Test-driven lexicography

2014-05-24 nlp

I'm getting hip-deep in German lexicography these days; since I can actually realistically tokenize my translation documents now, I keep trying to, well, tokenize my translation documents now.

I've broken things up into Lingua::Lex, which is general tools for management of a lexicon, and Lingua::Lex::DE, which is specifically my German lexicon. This allows me to test things at the level of the mechanism in one place, and at the level of specific lexical rules in another. (Note: I haven't gotten as far as testing specific lexical rules: but it's there in potential, anyway.)

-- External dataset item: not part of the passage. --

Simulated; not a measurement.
{"material": "amorphous Ga₀.₈Al₀.₂O₁.₀₉N₀.₂₇ on 4H-SiC", "family": "amorphous insulators on GaN and silicon carbide", "design": {"channel": "4H-SiC", "host": "Ga", "guest": "Al", "share": 0.2, "nitrogen": 0.2}, "what": "one periodic stack of amorphous Ga₀.₈Al₀.₂O₁.₀₉N₀.₂₇ and 4H-SiC(0001), with two interfaces", "formula": "Al10Ga40C120H24N16O63Si120", "method": "Quenched from the melt with the learned potential PET-MAD, and partly relaxed in r²SCAN with the channel's inner planes held. The barriers use this stack's line-up, HSE06 edges for the channel, and dielectric-dependent PBE0 edges for the vibrating glass. The channel is two mirrored halves, whose backs are capped with hydrogen and face each other across a gap.", "check_against_measurements": {"summary": "Barriers for holes were compared with 18 photoemission values from three groups, mostly of simple oxides on GaN. A change of insulator within one group's values was 0.63 eV off, against 1.03 eV for predicting no change, but among the metal oxides alone it was hardly better than predicting no change. Barriers for electrons failed the same check (1.6 eV off, no better than no change), and oxynitrides, the interface's own dipole and the other properties are unchecked.", "properties": {"barrier for holes": {"bar": "missed, with an error in a change of 0.63 eV, where 0.5 was allowed and predicting no change gives 1.03", "least_change_taken_as_resolved": "0.65 eV"}}, "failed": {"barrier for electrons": "an error in a change of 1.63 eV, against a bar of 0.50 and 1.60 for predicting no change"}}, "known_limit": "Against 12 measured cases on GaN and SiC, ten of this method's conduction edges were within about 0.8 eV, as often high as low. MgO's was about 3 eV too low, and that of an oxide of Al and Ti 1.5 eV too high. So a change in the barrier for electrons between insulators was no better than predicting none.", "caveats": ["By our own rule, a cell is partly crystallised if its cations' strongest Bragg peak is over half a perfect crystal's. Glassy ones have 0.15 to 0.4 of it, and some lie between.", "The hybrid's gaps of these glasses can miss those of real films by about 2 eV either way. Silica's is 9.9 eV against a measured 8.9 (Afanas'ev and Stesmans, 2000), and MgO's barriers on GaN are 2.3 eV for holes and 0.1 for electrons, against a measured 1.2 and 2.8 (Supardan and colleagues, 2019)."], "quench_ps": 14.4, "partly_crystallised": false, "strongest_bragg_peak_of_the_cations": 0.287, "barriers_ev": {"electrons": -0.963, "holes": 2.025}, "r2scan_gap_at_one_k_point_ev": 1.689, "largest_force_left_ev_angstrom": 0.06, "structure_from_learned_potential": {"lattice_angstrom": [[9.228, 5.328, 0.0], [-9.228, 5.328, 0.0], [0.0, 0.0, 45.183]], "sites_fractional": [["Si", 0.9977, 0.5023, 0.6058], ["Si", 0.1648, 0.8381, 0.6062], ["Si", 0.9981, 0.9999, 0.6088], ["Si", 0.163, 0.3346, 0.606], ["Si", 0.3311, 0.6713, 0.6063], ["Si", 0.3307, 0.1694, 0.6078], ["Si", 0.4981, 0.4982, 0.6082], ["Si", 0.6684, 0.834, 0.6073], ["Si", 0.4954, 0.0003, 0.6036], ["Si", 0.6642, 0.3322, 0.6067], ["Si", 0.8308, 0.6664, 0.6078], ["Si", 0.8308, 0.1651, 0.6052], ["C", 0.1643, 0.6691, 0.5925], ["C", 0.3297, 0.0027, 0.5921], ["C", 0.1629, 0.1665, 0.5933], ["C", 0.3318, 0.5026, 0.5934], ["C", 0.5002, 0.8336, 0.5924], ["C", 0.4978, 0.333, 0.5929], ["C", 0.6651, 0.6661, 0.5934], ["C", 0.8339, 0.9998, 0.5929], ["C", 0.6646, 0.1666, 0.5917], ["C", 0.8311, 0.5011, 0.5928], ["C", 0.9966, 0.8342, 0.5935], ["C", 0.9967, 0.3351, 0.5924], ["Si", 0.1662, 0.667, 0.5507], ["Si", 0.3324, 0.0009, 0.5506], ["Si", 0.1659, 0.1662, 0.5514], ["Si", 0.3336, 0.5007, 0.5513], ["Si", 0.5003, 0.8329, 0.5507], ["Si", 0.4994, 0.3333, 0.5513], ["Si", 0.6665, 0.6664, 0.5514], ["Si", 0.8338, 0.9996, 0.5511], ["Si", 0.6664, 0.1669, 0.5504], ["Si", 0.8327, 0.5003, 0.551], ["Si", 0.9991, 0.8337, 0.5513], ["Si", 0.9994, 0.3338, 0.5506], ["C", 0.1667, 0.5, 0.537], ["C", 0.3333, 0.8333, 0.537], ["C", 0.1667, 1.0, 0.537], ["C", 0.3333, 0.3333, 0.537], ["C", 0.5, 0.6667, 0.537], ["C", 0.5, 0.1667, 0.537], ["C", 0.6667, 0.5, 0.537], ["C", 0.8333, 0.8333, 0.537], ["C", 0.6667, 1.0, 0.537], ["C", 0.8333, 0.3333, 0.537], ["C", 0.0, 0.6667, 0.537], ["C", 0.0, 0.1667, 0.537], ["Si", 0.1667, 0.5, 0.4951], ["Si", 0.3333, 0.8333, 0.4951], ["Si", 0.1667, 1.0, 0.4951], ["Si", 0.3333, 0.3333, 0.4951], ["Si", 0.5, 0.6667, 0.4951], ["Si", 0.5, 0.1667, 0.4951], ["Si", 0.6667, 0.5, 0.4951], ["Si", 0.8333, 0.8333, 0.4951], ["Si", 0.6667, 1.0, 0.4951], ["Si", 0.8333, 0.3333, 0.4951], ["Si", 0.0, 0.6667, 0.4951], ["Si", 0.0, 0.1667, 0.4951], ["C", 0.1667, 0.6667, 0.4811], ["C", 0.3333, 0.0, 0.4811], ["C", 0.1667, 0.1667, 0.4811], ["C", 0.3333, 0.5, 0.4811], ["C", 0.5, 0.8333, 0.4811], ["C", 0.5, 0.3333, 0.4811], ["C", 0.6667, 0.6667, 0.4811], ["C", 0.8333, 0.0, 0.4811], ["C", 0.6667, 0.1667, 0.4811], ["C", 0.8333, 0.5, 0.4811], ["C", 0.0, 0.8333, 0.4811], ["C", 0.0, 0.3333, 0.4811], ["Si", 0.1667, 0.6667, 0.4393], ["Si", 0.3333, 0.0, 0.4393], ["Si", 0.1667, 0.1667, 0.4393], ["Si", 0.3333, 0.5, 0.4393], ["Si", 0.5, 0.8333, 0.4393], ["Si", 0.5, 0.3333, 0.4393], ["Si", 0.6667, 0.6667, 0.4393], ["Si", 0.8333, 0.0, 0.4393], ["Si", 0.6667, 0.1667, 0.4393], ["Si", 0.8333, 0.5, 0.4393], ["Si", 0.0, 0.8333, 0.4393], ["Si", 0.0, 0.3333, 0.4393], ["C", 1.0, 0.5, 0.4255], ["C", 0.1667, 0.8333, 0.4255], ["C", 0.0, 0.0, 0.4255], ["C", 0.1667, 0.3333, 0.4255], ["C", 0.3333, 0.6667, 0.4255], ["C", 0.3333, 0.1667, 0.4255], ["C", 0.5, 0.5, 0.4255], ["C", 0.6667, 0.8333, 0.4255], ["C", 0.5, 1.0, 0.4255], ["C", 0.6667, 0.3333, 0.4255], ["C", 0.8333, 0.6667, 0.4255], ["C", 0.8333, 0.1667, 0.4255], ["Si", 1.0, 0.5, 0.3836], ["Si", 0.1667, 0.8333, 0.3836], ["Si", 0.0, 0.0, 0.3836], ["Si", 0.1667, 0.3333, 0.3836], ["Si", 0.3333, 0.6667, 0.3836], ["Si", 0.3333, 0.1667, 0.3836], ["Si", 0.5, 0.5, 0.3836], ["Si", 0.6667, 0.8333, 0.3836], ["Si", 0.5, 1.0, 0.3836], ["Si", 0.6667, 0.3333, 0.3836], ["Si", 0.8333, 0.6667, 0.3836], ["Si", 0.8333, 0.1667, 0.3836], ["C", 0.1667, 0.6667, 0.3697], ["C", 0.3333, 0.0, 0.3697], ["C", 0.1667, 0.1667, 0.3697], ["C", 0.3333, 0.5, 0.3697], ["C", 0.5, 0.8333, 0.3697], ["C", 0.5, 0.3333, 0.3697], ["C", 0.6667, 0.6667, 0.3697], ["C", 0.8333, 0.0, 0.3697], ["C", 0.6667, 0.1667, 0.3697], ["C", 0.8333, 0.5, 0.3697], ["C", 0.0, 0.8333, 0.3697], ["C", 0.0, 0.3333, 0.3697], ["H", 0.1667, 0.6667, 0.346], ["H", 0.3333, 0.0, 0.346], ["H", 0.1667, 0.1667, 0.346], ["H", 0.3333, 0.5, 0.346], ["H", 0.5, 0.8333, 0.346], ["H", 0.5, 0.3333, 0.346], ["H", 0.6667, 0.6667, 0.346], ["H", 0.8333, 0.0, 0.346], ["H", 0.6667, 0.1667, 0.346], ["H", 0.8333, 0.5, 0.346], ["H", 0.0, 0.8333, 0.346], ["H", 0.0, 0.3333, 0.346], ["Si", 0.0007, 0.5027, 0.0016], ["Si", 0.1666, 0.8371, 0.0006], ["Si", 0.0016, 0.0053, 0.9972], ["Si", 0.1663, 0.3349, 0.9992], ["Si", 0.336, 0.6706, 0.0008], ["Si", 0.3364, 0.1699, 0.9991], ["Si", 0.5037, 0.504, 0.9997], ["Si", 0.671, 0.8383, 0.9987], ["Si", 0.4988, 0.0007, 0.9999], ["Si", 0.6657, 0.334, 0.0004], ["Si", 0.8296, 0.6677, 0.9991], ["Si", 0.8342, 0.1692, 0.0009], ["C", 0.168, 0.6701, 0.014], ["C", 0.3329, 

12.808487], [9.548534, 4.13666, 12.808487], [6.52185, 0.199629, 12.801381], [1.012113, 1.154788, 13.026371], [2.276703, 4.948557, 10.998121], [4.322459, 3.446457, 11.084836], [6.318802, 1.946727, 11.07822], [8.362142, 0.373622, 11.084836], [7.818486, 3.921478, 11.084836], [6.615181, 0.15811, 9.292883], [1.012113, 1.154788, 9.268017], [8.078337, 2.178447, 9.265953], [2.517633, 3.162653, 9.265953], [9.623312, 4.205282, 9.265953], [8.31187, 0.405505, 7.455214], [2.704383, 1.407625, 7.442669], [2.276703, 4.948557, 7.537798], [4.290576, 3.396186, 7.455214], [6.323309, 1.991697, 7.442669], [2.510035, 3.230595, 5.724321], [9.63091, 4.137339, 5.724321], [6.556039, 0.267843, 5.648517], [1.012113, 1.154788, 5.47119], [8.14628, 2.186045, 5.724321], [2.205022, -0.123312, 14.952763], [7.348572, 4.876876, 14.952763], [4.805882, -0.109802, 14.733113], [4.792373, 2.491058, 14.952763], [4.878776, 4.956439, 14.95354], [3.558455, 1.13458, 16.679912], [6.05331, -1.354184, 16.679912], [3.522453, 6.192664, 16.678548], [6.070472, 3.683967, 16.754113], [6.09068, 6.230309, 16.679912], [4.79077, 2.410457, 0.006072], [4.795722, 4.962835, 0.005481], [2.285623, -0.124914, 0.006072], [7.350174, 4.957478, 0.006072], [4.805882, -0.109802, 0.008051], [6.070472, 3.683967, 1.720158], [6.082811, 6.235428, 1.804909], [3.563574, 1.142449, 1.804909], [6.048191, -1.362054, 1.804909], [3.515461, 6.193681, 1.803796], [7.321553, 4.85752, 3.508505], [4.805882, -0.109802, 3.75821], [9.830855, 5.007255, 3.547847], [4.864581, 4.981944, 3.547847], [2.185665, -0.096293, 3.508505], [3.089915, -0.419234, 12.801381], [7.644494, 5.761769, 12.801381], [4.496451, 1.606165, 12.801381], [3.993986, 5.264265, 12.808487], [6.070472, 3.683967, 13.026371], [4.805882, -0.109802, 10.99283], [6.862411, -1.622722, 11.07822], [3.778803, 6.994313, 11.084836], [5.822143, 5.421208, 11.07822], [2.749354, 1.403117, 11.07822], [4.062608, 5.189487, 9.265953], [6.070472, 3.683967, 9.268017], [2.996584, -0.377714, 9.292883], [7.602975, 5.668439, 9.292883], [4.53797, 1.699496, 9.292883], [5.817636, 5.376237, 7.442669], [7.850369, 3.971749, 7.455214], [4.805882, -0.109802, 7.491595], [6.907382, -1.627229, 7.442669], [3.829074, 6.96243, 7.455214], [7.712708, 5.72758, 5.648517], [4.428237, 1.640354, 5.648517], [3.994665, 5.18189, 5.724321], [6.070472, 3.683967, 5.47119], [3.055726, -0.487448, 5.648517]]}}], "run_times": ["r²SCAN equation of state in the DFT code (1 atoms): 16 s on 16 vCPUs (Intel Xeon).", "vibrations with the learned potential PET-OMat (108 atoms): 66 s on 16 vCPUs (Intel Xeon).", "search for sites, and vibrations, with the learned potential PET-OMat, 4 runs (88 to 108 atoms): 152 to 217 s each on 16 vCPUs (AMD EPYC).", "r²SCAN relaxation, 7 runs (88 to 108 atoms): 35 to 1,761 s each on 16 vCPUs (AMD EPYC, Intel Xeon).", "search for the boundary's structure with the learned potential PET-OMat, 3 runs (88 to 100 atoms): 44 to 54 s each on 16 vCPUs (Intel Xeon).", "r²SCAN relaxation, 7 runs (88 to 100 atoms): 504 to 5,924 s each on 60 vCPUs (AMD EPYC, Intel Xeon)."]}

The distribution version of a Lex::DE is flat files with convenient ASCII-only encoding; as part of the setup procedure we build an SQLite database for the actual lexical work. I'm not sure how big the actual lexicon will end up being yet, but from the igerman98 distro, it's not frighteningly large or impossible for CPAN to handle. We'll see.

The lexical rules from igerman98 only scratch the surface - and they're grammatically naive, as there was no reason to try to encode parts of speech, so for instance any word that takes an 's' on the end can be lumped into the same flag no matter why it takes that 's'. Is it genitive? Plural? Something else? A spell checker doesn't care, but a lexicon driving a parser does.

So there's work to be done, and I have the framework hammered out. I've made a lot of progress with it; the compounding mechanism works, and suffixes are mostly working as of today. Once I start trying to tokenize real text, then improvements should proceed apace. I figure maybe another week before I'm to the point of trying to feed these token streams to Marpa - but that's not too long at all!